A GIANT utility firm has agreed to pay £20,000 in compensation six years after it caused a catastrophic pollution.
Yorkshire Water will finally give Walton Angling Club the money after killing prime carp and roach when raw sewage entered Walton Colliery Lake, near Wakefield, West Yorkshire.
The privatised firm, which made operating profits of £263.9m last year, had already been prosecuted by the Environment Agency and fined £600,000 at Leeds Crown Court in 2016, but all that money went straight to the Treasury.
In October 2013, a pipe rupture resulted in large quantities of raw sewage entering the lake and 860 dead fish were removed. But many more were either eaten by gulls or sank to the bottom of the deep lake.

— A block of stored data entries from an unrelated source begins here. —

Relaxed structures: R-3m KLaO2(0001) on Pmc21 AlInN2(010) [wurtzite (10-10)]

6 cells of KLaO2(0001) on 4 of AlInN2(010), with [1-100] along [100]; the film is strained by +2.5% and −3.4% in the plane and +0.5% along its normal. The learned potential PET-MAD placed the film on the substrate, for up to three pairs of terminations. DFT then relaxed up to 6 Å on each side of the interface, with the rest of the substrate held and the rest of the film rigid, and the same atoms of each slab alone.

The interface (32 Al, 32 In, 18 K, 18 La, 64 N and 36 O atoms), relaxed in r2SCAN+rVV10:
200
Lattice="6.5761 0 0 0 10.7364 0 0 0 56" pbc="T T F"
N 0 3.134 7.179
N 3.288 3.134 7.179
N 0 8.502 7.179
N 3.288 8.502 7.179
In 3.286 5.17 7.338
In 6.574 5.17 7.338
In 3.286 10.538 7.338
In 6.574 10.538 7.338
Al 1.645 2.661 7.962
Al 4.933 2.661 7.962
Al 1.645 8.029 7.962
Al 4.933 8.029 7.962
N 1.642 0.783 8.201
N 4.93 0.783 8.201
N 1.642 6.151 8.201
N 4.93 6.151 8.201
N 1.643 3.475 9.727
N 4.931 3.475 9.727
N 1.643 8.843 9.727
N 4.931 8.843 9.727
Al 1.644 5.346 9.942
Al 4.932 5.346 9.942
Al 1.644 10.714 9.942
Al 4.932 10.714 9.942
N 3.287 0.509 10.758
N 6.575 0.509 10.758
In 3.287 2.694 10.822
In 6.575 2.694 10.822
N 3.287 5.878 10.758
N 6.575 5.878 10.758
In 3.287 8.062 10.822
In 6.575 8.062 10.822
N 0 3.183 12.932
N 3.288 3.183 12.932
In 0 5.364 12.852
In 3.288 5.364 12.852
N 0 8.551 12.932
N 3.288 8.551 12.932
In 0 10.732 12.852
In 3.288 10.732 12.852
Al 1.644 2.673 13.796
Al 4.932 2.673 13.796
Al 1.644 8.041 13.796
Al 4.932 8.041 13.796
N 1.644 0.796 13.948
N 4.932 0.796 13.948
N 1.644 6.165 13.948
N 4.932 6.165 13.948
N 1.644 3.481 15.492
N 4.932 3.481 15.492
N 1.644 8.849 15.492
N 4.932 8.849 15.492
Al 1.644 5.357 15.644
Al 4.932 5.357 15.644
Al 1.644 10.725 15.644
Al 4.932 10.725 15.644
N 0 0.499 16.508
N 3.288 0.499 16.508
N 0 5.867 16.508
N 3.288 5.867 16.508
In 0 2.68 16.587
In 3.288 2.68 16.587
In 0 8.048 16.587
In 3.288 8.048 16.587
In 0 5.364 18.615
In 3.288 5.364 18.615
In 0 10.732 18.615
In 3.288 10.732 18.615
N 0 3.183 18.694
N 3.288 3.183 18.694
N 0 8.551 18.694
N 3.288 8.551 18.694
Al 1.644 2.673 19.558
Al 4.932 2.673 19.558
Al 1.644 8.041 19.558
Al 4.932 8.041 19.558
N 1.644 0.796 19.71
N 4.932 0.796 19.71
N 1.644 6.165 19.71
N 4.932 6.165 19.71
N 1.644 3.481 21.254
N 4.932 3.481 21.254
N 1.644 8.849 21.254
N 4.932 8.849 21.254
Al 1.644 5.357 21.406
Al 4.932 5.357 21.406
Al 1.644 10.725 21.406
Al 4.932 10.725 21.406
N 0 0.499 22.27
N 3.288 0.499 22.27
In 0 2.68 22.349
In 3.288 2.68 22.349
N 0 5.867 22.27
N 3.288 5.867 22.27
In 0 8.048 22.349
In 3.288 8.048 22.349
In 0.005 0.007 24.393
In 3.279 0.004 24.392
In 0.004 5.377 24.389
In 3.278 5.378 24.39
N 3.285 3.189 24.453
N 6.573 3.188 24.451
N 3.285 8.555 24.462
N 6.573 8.558 24.456
Al 1.639 2.66 25.271
Al 4.929 2.659 25.273
Al 1.635 8.029 25.289
Al 4.934 8.029 25.289
N 1.643 0.791 25.507
N 4.929 0.789 25.477
N 1.64 6.16 25.499
N 4.929 6.157 25.471
N 1.636 3.48 26.995
N 4.928 3.465 27.009
N 1.632 8.838 27.021
N 4.935 8.834 27.03
Al 4.931 5.349 27.219
Al 4.931 10.719 27.23
Al 1.636 5.351 27.271
Al 1.64 10.71 27.283
In 0.011 2.508 27.895
In 3.264 2.503 27.877
In 3.272 7.871 27.909
N 3.299 5.812 28.044
N 6.555 5.817 28.05
In 0.007 7.882 27.969
N 3.302 0.449 28.061
N 6.557 0.452 28.057
K 4.824 5.912 30.695
K 4.78 9.82 30.725
K 4.824 2.377 30.896
O 5.955 7.838 32.274
O 5.942 0.678 32.442
O 5.955 4.194 32.39
O 2.903 6.005 32.543
O 2.902 9.638 32.54
O 2.906 2.435 32.56
La 0.668 6.025 33.436
La 0.668 2.447 33.517
La 0.662 9.604 33.454
La 3.926 7.816 33.674
La 3.907 0.65 33.817
La 3.919 4.245 33.766
O 1.679 7.812 34.746
O 1.662 0.647 34.821
O 1.67 4.251 34.797
O 5.107 6.043 34.848
O 5.075 2.454 34.922
O 5.091 9.58 34.877
K 6.115 0.657 36.71
K 2.827 2.446 36.71
K 6.115 4.236 36.71
K 2.827 6.025 36.71
K 6.115 7.815 36.71
K 2.827 9.604 36.71
O 3.91 0.657 38.598
O 0.622 2.447 38.598
O 3.91 4.236 38.598
O 0.622 6.026 38.598
O 3.91 7.815 38.598
O 0.622 9.604 38.598
La 1.731 0.657 39.807
La 5.019 2.446 39.807
La 1.731 4.236 39.807
La 5.019 6.025 39.807
La 1.731 7.814 39.807
La 5.019 9.604 39.807
O 6.126 0.656 41.016
O 2.838 2.446 41.016
O 6.126 4.235 41.016
O 2.838 6.025 41.016
O 6.126 7.814 41.016
O 2.838 9.603 41.016
K 3.923 0.657 42.904
K 0.635 2.446 42.904
K 3.923 4.236 42.904
K 0.635 6.025 42.904
K 3.923 7.815 42.904
K 0.635 9.604 42.904
O 4.963 2.445 44.731
O 4.963 6.024 44.731
O 4.963 9.602 44.731
O 1.791 0.654 44.808
O 1.791 4.233 44.808
O 1.791 7.811 44.808
La 6.13 0.655 45.868
La 6.13 4.234 45.868
La 6.13 7.813 45.868
La 2.806 2.446 46.129
La 2.806 6.024 46.129
La 2.806 9.603 46.129
O 0.58 2.443 47.077
O 0.58 6.022 47.077
O 0.58 9.601 47.077
O 4.07 0.655 47.252
O 4.07 4.234 47.252
O 4.07 7.813 47.252
K 5.237 2.446 48.821
K 5.237 6.025 48.821
K 5.237 9.604 48.821

The strained slab of R-3m KLaO2(0001) alone (18 K, 18 La and 36 O atoms), relaxed in r2SCAN+rVV10:
72
Lattice="6.5761 0 0 0 10.7364 0 0 0 32" pbc="T T F"
K 4.796 2.444 7.02
K 4.796 6.023 7.02
K 4.796 9.601 7.02
O 5.94 0.655 8.519
O 5.94 4.234 8.519
O 5.94 7.812 8.519
O 2.895 2.444 8.719
O 2.895 6.023 8.719
O 2.895 9.602 8.719
La 0.659 2.445 9.668
La 0.659 6.023 9.668
La 0.659 9.602 9.668
La 3.908 0.655 9.951
La 3.908 4.234 9.951
La 3.908 7.813 9.951
O 1.667 0.655 10.975
O 1.667 4.234 10.975
O 1.667 7.812 10.975
O 5.104 2.444 11.059
O 5.104 6.023 11.059
O 5.104 9.602 11.059
K 6.116 0.654 12.904
K 2.828 2.443 12.904
K 6.116 4.233 12.904
K 2.828 6.022 12.904
K 6.116 7.811 12.904
K 2.828 9.601 12.904
O 3.911 0.654 14.793
O 0.623 2.444 14.793
O 3.911 4.233 14.793
O 0.623 6.022 14.793
O 3.911 7.812 14.793
O 0.623 9.601 14.793
La 1.732 0.654 16.001
La 5.02 2.443 16.001
La 1.732 4.232 16.001
La 5.02 6.022 16.001
La 1.732 7.811 16.001
La 5.02 9.601 16.001
O 6.128 0.653 17.21
O 2.839 2.442 17.21
O 6.128 4.232 17.21
O 2.839 6.021 17.21
O 6.128 7.811 17.21
O 2.839 9.6 17.21
K 3.924 0.654 19.099
K 0.636 2.443 19.099
K 3.924 4.233 19.099
K 0.636 6.022 19.099
K 3.924 7.811 19.099
K 0.636 9.601 19.099
O 4.964 2.442 20.925
O 4.964 6.02 20.925
O 4.964 9.599 20.925
O 1.792 0.651 21.002
O 1.792 4.23 21.002
O 1.792 7.808 21.002
La 6.131 0.652 22.062
La 6.131 4.231 22.062
La 6.131 7.809 22.062
La 2.807 2.442 22.323
La 2.807 6.021 22.323
La 2.807 9.6 22.323
O 0.581 2.44 23.271
O 0.581 6.019 23.271
O 0.581 9.598 23.271
O 4.072 0.652 23.446
O 4.072 4.231 23.446
O 4.072 7.81 23.446
K 5.238 2.443 25.015
K 5.238 6.022 25.015
K 5.238 9.601 25.015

A compensation claim was made by Fish Legal on behalf of Walton Angling Club following the criminal case.
Despite the club not being able to fish the venue for a couple of years, Yorkshire Water at first challenged it. After protracted negotiations, the utility finally agreed to pay the claim before court proceedings were issued.
Les Gray, secretary of Walton Angling Club, said: “It has been a long saga to get some kind of justice for the club for the five-year loss of one of our best waters.
“This was complicated by the unsuccessful restocking attempt by Yorkshire Water before the lake had sufficiently recovered from the 2013 sewage spill.
“However, we are very grateful for the dogged determination of Fish Legal and our own expert to set the record straight and obtain substantial compensation towards the club’s losses.”
Andrew Kelton, solicitor for Fish Legal, added: “This case was unusual.
“Although liability was straightforward, as Yorkshire Water had pleaded guilty in the criminal court, obtaining an adequate level of compensation was complicated by the 2016 re-stocking, which we effectively needed to prove had been unsuccessful.
“Nevertheless, we are happy that the club’s long wait for resolution of this issue has ultimately been worthwhile.”
A spokesperson for Yorkshire Water said: “Protecting the environment is a priority for us, which is why we are deeply sorry about this incident.
“Following the incident, we invested over £1 million to replace the pipe that burst and caused the incident to occur.”